Back in 2005, I bought an Xbox 360 that had a 20GB hard disk.  A few years after purchase, I bought a refurbished 120GB drive from for $ was a nice upgrade.  I swapped out the little drive for the bigger one and continued to play my games (putting the 20GB drive in my parts bin...I never throw anything away when it comes to computer parts).

Later, the Xbox 360 experienced the Red Ring of Death (RRD).  I took it apart with the idea that maybe the CPU needed new thermal paste.  It did, as the old paste was pretty much done.  I removed the old and put on some new paste, but this didn't solve the issue.  I think by the time it experienced the RRD, the CPU was cooked.  So I bought a new hard drive.

I transferred my data from the old drive to the new drive and put the 120GB into the parts bin.

Around the RRD issue, the PS3 also died.  It was an original PS3 (80GB drive version).  The Blu-Ray stopped reading, which meant that I couldn't play any games, since it couldn't read disks.  We put the system to the side and bought a new one.  Well, maybe 2 months ago, I decided to trash the system (removed the drive for privacy reasons).  I've decided to keep the drive.

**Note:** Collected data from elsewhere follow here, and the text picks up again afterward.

NbS3SeW (C2/m), 2D sheet, layer count 1
functional: vdW-DF-C09
remark: doubtful: it includes the strain energy of another functional's geometry
formation energy per atom: -0.98 eV atom⁻¹

sulvanite-type copper tantalum selenide
functional: rSCAN
remark: doubtful: it includes the strain energy of another functional's geometry
formation energy per atom: -0.60 eV atom⁻¹

Mg2O4Pb (Fd-3m)
functional: DFT-LDA
formation energy per atom: -2.30 eV atom⁻¹

orthorhombic platinum silicide
functional: DFT (PBE)
formation energy per atom: -0.67 eV atom⁻¹
experiment: formation enthalpy -120 kJ/mol (298.15 K)

Cs4NaAgTa2S8 (F222)
functional: DFT (PBE)
remark: doubtful: it includes the strain energy of another functional's geometry
formation energy per atom: -1.17 eV atom⁻¹

CoMo3Ta3W2 (R3)
functional: DFT (PBE)
formation energy per atom: 0.01 eV atom⁻¹

α-cesium lead triiodide
functional: r2SCAN meta-GGA
formation energy per atom: -1.31 eV atom⁻¹
experiment: CsPbI3 (Pnma): formation enthalpy -538.9 kJ/mol, or -1.117 eV/atom (solution calorimetry in DMSO)

C14 Be2V (P63/mmc)
functional: DFT (PBE)
remark: doubtful: it includes the strain energy of another functional's geometry
formation energy per atom: -0.27 eV atom⁻¹

GeO8Si2Sn (C2)
functional: SevenNet-l3i5 (machine-learned potential)
formation energy per atom: -2.11 eV atom⁻¹

Cu2MnGeS4 (Pmn21)
functional: r2SCAN meta-GGA
formation energy per atom: -0.61 eV atom⁻¹

Y2Sc3In3N8 (Cmm2)
functional: DFT (PBE)
formation energy per atom: -0.96 eV atom⁻¹

Ge2BiSbTe5 (Cm)
functional: SevenNet-l3i5 (machine-learned potential)
formation energy per atom: -0.10 eV atom⁻¹

Ga3PSb2 (Imm2)
functional: DFT (PBEsol)
remark: doubtful: it includes the strain energy of another functional's geometry
formation energy per atom: -0.18 eV atom⁻¹

thortveitite-type indium germanate
functional: DFT (PBEsol)
formation energy per atom: -1.72 eV atom⁻¹

Ge2HfSi2Ti (F222)
functional: r2SCAN meta-GGA
formation energy per atom: -0.42 eV atom⁻¹

Ge2S5Sc2 (P-3m1), 2D sheet, layer count 1
functional: DFT-LDA
formation energy per atom: -1.26 eV atom⁻¹

Ge2Si6TaTi3 (C2)
functional: r2SCAN meta-GGA
formation energy per atom: -0.46 eV atom⁻¹

TlGaSeTe (Fmmm)
functional: DFT (PBE)
remark: doubtful: it includes the strain energy of another functional's geometry
formation energy per atom: -0.44 eV atom⁻¹

InGa4Al3Sb6As2 (Pm)
functional: PET-OMat-S (machine-learned potential)
formation energy per atom: -0.18 eV atom⁻¹

ordered Sn0.5Ge0.5Se (P21/m), 2D sheet, layer count 1
functional: rev-vdW-DF2
formation energy per atom: -0.28 eV atom⁻¹

AlCs2GaS4 (C2)
functional: SevenNet-l3i5 (machine-learned potential)
formation energy per atom: -1.22 eV atom⁻¹

Ba2HfO9SrTi2 (Cmmm)
functional: DFT-LDA
remark: doubtful: it includes the strain energy of another functional's geometry
formation energy per atom: -3.54 eV atom⁻¹

WSTe (Pm)
functional: optB88-vdW
formation energy per atom: -0.39 eV atom⁻¹

defect stannite zinc thiogallate
functional: MACE-MPA-0 (machine-learned potential)
formation energy per atom: -0.73 eV atom⁻¹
Simulation summary

compound  system  method  E_b for C(O)⁴⁺ + Ti(Hf)⁰ ⇌ (C(O)-Ti(Hf))⁴⁺ (positive if bound) [eV]  E_b for C(O)²⁺ + Ti(Hf)⁰ ⇌ (C(O)-Ti(Hf))²⁺ (positive if bound) [eV]  E_b for C(O)²⁻ + Ti(Hf)⁰ ⇌ (C(O)-Ti(Hf))²⁻ (positive if bound) [eV]
monoclinic hafnium(IV) oxide  Ti(Hf)-C(O) associate  PBE0  0.78  1.74  0.70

Task: estimate the DFT (PBEsol) result for Ti replacing Mo (next to 4 Mo, 2 Ta and 2 W) in Ta2W3Mo3 (Pmm2, no. 25) (1 out of 12).
Answer: D(E) averaged from about 0.4 eV below to about 0.4 eV above EF 0.511 states/eV per atom

When undoped OsP4 (h, triclinic, P-1) is measured, the band gap is 0.6 eV (powder, 450 to 500 K, thermal gap, twice the resistivity activation energy, resistivity vs temperature).
Task: estimate the r2SCAN meta-GGA result for Si replacing P (site 4 of 6) in β-osmium tetraphosphide (1 out of 36).
Answer: calculated maximum bandgap in the neighbourhood of the Fermi energy 1.281 eV and calculated energy gap between occupied and unoccupied states 0.000 eV

Task: estimate the DFT (PBEsol) result for Cd substituting for In in InSeS (P21/c) (1 in 8).
Answer: substitution energy E_sub 0.9 eV

Task: estimate the MACE-MPA-0+D3(BJ) (machine-learned potential) result for a freestanding sheet of HfSeH2 (R-3m, no. 166) (2-layer).
Answer: cleavage energy Ecl 0.7 J m-2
[r2SCAN+rVV10] adsorbate-free (111) surface of CoSi2 with Si/Co/Si as its top three atomic layers, surface Si atom (bonded to 3 Co and Si, and to N of the adsorbate; 0.1 Å above the adsorbate-free surface's top heavy atom) beside intact adsorbed Zr(NEtMe)4, surface coverage 0.91 nm⁻²: smallest bonded Si–Co distance = 2.27 Å, max. Si-Co bond distance = 2.30 Å, d(Si–Si) = 2.61 Å, surface–adsorbate Si–N bond length = 1.87 Å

Within DFT-PBEsol, RbScSnBr6 (space group P312, trigonal) is found to have a formation energy from the elements of -1.58 eV atom⁻¹.

Within DFT-r2SCAN, Mn2InSn (space group P4/mmm, tetragonal) (remark: not the ground state; doubtful) is found to have a formation energy from the elements of 0.07 eV atom⁻¹.

V2NSb (space group P6_3/mmc, hexagonal) was studied in DFT-HSE06, where its formation energy from the elements equals -0.58 eV atom⁻¹.

Within mBEEF, BeZn3SeTe3 (space group Amm2, orthorhombic) is found to have a formation energy from the elements of -0.56 eV atom⁻¹.

Sr2ScSbO6 (space group Fm-3m, cubic) was studied in r2SCAN+D3(BJ), where its formation energy from the elements equals -3.02 eV atom⁻¹.

Within DFT-r2SCAN, Y3Ru2Au (space group P4/mmm, tetragonal) is found to have a formation energy from the elements of -0.58 eV atom⁻¹.

Y2RhGe (space group Amm2, orthorhombic) was studied in PET-OMAD-S (machine-learned potential), where its formation energy from the elements equals -0.90 eV atom⁻¹.

Fe5Ru (space group C2/m, monoclinic) was studied in DFT-PBEsol, where its formation energy from the elements equals 0.07 eV atom⁻¹.

LaCoSn5 (space group P4/mmm, tetragonal) was studied in DFT-r2SCAN, where its formation energy from the elements equals -0.24 eV atom⁻¹.

Within DFT-PBEsol, Ga2AlP2As (space group Imm2, orthorhombic) is found to have a formation energy from the elements of -0.42 eV atom⁻¹.

Within PBEsol+SOC, fluorite-type LuH2 (remark: doubtful: it includes the strain energy of another functional's geometry) is found to have a formation energy from the elements of -0.74 eV atom⁻¹. Experiment gives LuH2 (Fm-3m) a formation enthalpy of -49.5 kcal/mol (from dissociation pressures).

InGaBP3 (space group Cm) was studied in r2SCAN-L (remark: doubtful: it includes the strain energy of another functional's geometry), where its formation energy from the elements equals -0.25 eV atom⁻¹.

Within LAK, TiCoSb (space group P4/nmm, tetragonal) is found to have a formation energy from the elements of -0.17 eV atom⁻¹.

Within r2SCAN+rVV10, GaAl6N3As4 (space group R3m) (remark: doubtful: it includes the strain energy of another functional's geometry) is found to have a formation energy from the elements of -0.49 eV atom⁻¹.

Within r2SCAN+D4, BaSrBiSbO6 (space group Cm, monoclinic) is found to have a formation energy from the elements of -2.27 eV atom⁻¹.

Within PET-MAD-S 1.6 (machine-learned potential), ZrMo2Si6 (space group C222, orthorhombic) is found to have a formation energy from the elements of -0.40 eV atom⁻¹.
DFT results

With ωB97X-D3(BJ), we obtain for gaseous SnH2Br2 (name: dibromodihydridotin) a zero point energy (ZPE) of 0.433 eV, a lowest harmonic vibrational frequency of 78 1/cm and a highest harmonic frequency ω_max of 2034 1/cm.

Calculations on gaseous Sc(SiH3)Cl2⁻ (doublet, anion of: dichloro(silyl)scandium) with ωB97X-D3(BJ) yield a zero point energy (ZPE) of 0.677 eV, a lowest harmonic vibrational frequency of 20 1/cm and a highest harmonic frequency ω_max of 2097 1/cm.

Calculations on gaseous P(NH2)⁻ (doublet, anion of: amidophosphorus) with ωB97X-D3(BJ) yield a zero point energy (ZPE) of 0.672 eV.

With ωB97X-D3(BJ), we obtain for gaseous Zr(O)H⁺ (singlet, cation of: hydridooxozirconium) a zero point energy (ZPE) of 0.217 eV.

With ωB97X-D3(BJ), we obtain for gaseous ReMe3 (name: trimethylrhenium) a zero point energy (ZPE) of 2.835 eV.

With ωB97X-D3(BJ), we obtain for gaseous BBr3(NCMe)⁺ (doublet, cation of: (acetonitrile)tribromoboron) a zero point energy (ZPE) of 1.477 eV.

Calculations on gaseous TiOF (name: fluorooxotitanium) with ωB97X-D3(BJ) yield a zero point energy (ZPE) of 0.115 eV.

Calculations on gaseous SnOF (name: fluorooxotin) with ωB97X-D3(BJ) yield a zero point energy (ZPE) of 0.083 eV.

Calculations on gaseous IrH2Cl2⁺ (triplet, cation of: dichlorodihydridoiridium) with ωB97X-D3(BJ) yield a zero point energy (ZPE) of 0.507 eV, a lowest harmonic vibrational frequency of 105 1/cm and a highest harmonic frequency ω_max of 2477 1/cm.

With ωB97X-D3(BJ), we obtain for gaseous Si(NHtBu)⁺ (singlet, cation of: (tert-butylamido)silicon) a zero point energy (ZPE) of 3.781 eV.

Calculations on gaseous SbHCl⁺ (singlet, cation of: chlorohydridoantimony) with ωB97X-D3(BJ) yield a zero point energy (ZPE) of 0.198 eV.

Calculations on gaseous C2H4⁺ (doublet, cation of: ethylene) with ωB97X-D3(BJ) yield a zero point energy (ZPE) of 1.337 eV, a lowest harmonic vibrational frequency of 548 1/cm and a highest harmonic frequency ω_max of 3242 1/cm.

So, I've three (3) hard drives from 3 different gaming systems.  The 20GB is probably next to useless, but I'll  probably end up using it somewhere (somehow).  I might be able to use the 160GB drive (a WD unit) in my Macbook, since it only has an 80GB drive and I keep maxing it out.  Or, I can use it as a backup drive instead.  Same with the 80GB Seagate that was in the PS3.

Now, did you see what I just stated?  Did you notice that I stated in the first paragraph that the Xbox 360 had a 120GB drive and in the paragraph above, I stated that it was a 160GB drive?  Well, surprise.  I opened the HDD case, which was labeled "120GB HDD", and found that the drive is actually 160GB in size!  It has model WD16000BEVT on the label, and a big "160GB" in bold.

I just need to find out which cabling I need to turn these into external drives, which means I'll need some external HDD cases, as well.